Keywords: neural-symbolic AI, fuzzy semantics, description logics
Abstract: Injecting logical reasoning as a structural prior into deep learning models is a central goal of Neural-Symbolic AI. A key challenge is
making expressive formalisms like the Description Logic (DL) $\mathcal{ALC}$ compatible with gradient-based optimization without sacrificing their rich semantics. While the theory of fuzzy $\mathcal{ALC}$ offers a path, a significant methodological gap has persisted: although operator-agnostic fuzzy reasoning has been explored in first-order logic-based frameworks, these methods face fundamental computational barriers when scaling to real-world ontologies, leaving the choice of fuzzy operators for DLs largely unexplored.
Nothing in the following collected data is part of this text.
{"compound": "triclinic C22H32S4", "space_group": "P-1, No. 2", "method": "ML-r2SCAN meta-GGA", "electron effective mass [m0]": 3.7}
{"compound": "orthorhombic Ca2PbBr6", "space_group": "Immm, No. 71", "method": "ML-r2SCAN+rVV10", "electron effective mass [m0]": 0.82}
{"compound": "tetragonal Ca3Al2O6", "space_group": "I4/mmm, No. 139", "method": "ML-r2SCAN+rVV10", "electron effective mass [m0]": 0.72}
{"compound": "trigonal CaHfCl6", "space_group": "P-31c, No. 163", "method": "ML-r2SCAN+rVV10", "electron effective mass [m0]": 5.7}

# Neural-network predictions for possibly hypothetical materials (not simulated directly)

When Fe₆₈B₂₅Co₇ glass is calculated with ML-DFT (r2SCAN) (remark: a learned potential made the glass), the energy of formation is 0.00 eV atom⁻¹.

This paper introduces NeSy$\mathcal{ALC}$, an end-to-end learning framework designed to bridge this gap by transforming fuzzy $\mathcal{ALC}$ from a theoretical construct into a practical tool for representation learning at scale. Our framework is operator-agnostic within the DL setting, allowing us to conduct the first systematic empirical analysis of how different t-norms and fuzzy implications impact learning on diverse knowledge bases. We find that no single operator is universally optimal, motivating our second contribution: a novel adaptive dual-loss optimization strategy that dynamically adjusts its objective based on the logical structure of the knowledge base, enhancing learning robustness. Through extensive experiments on ontology completion and semantic image interpretation tasks, we demonstrate that NeSy$\mathcal{ALC}$ consistently and statistically significantly outperforms established baselines. Our work operationalizes fuzzy $\mathcal{ALC}$ for modern machine learning, providing a practical and robust framework for injecting rich symbolic knowledge into neural models.
Supplementary Material: zip
Primary Area: neurosymbolic & hybrid AI systems (physics-informed, logic & formal reasoning, etc.)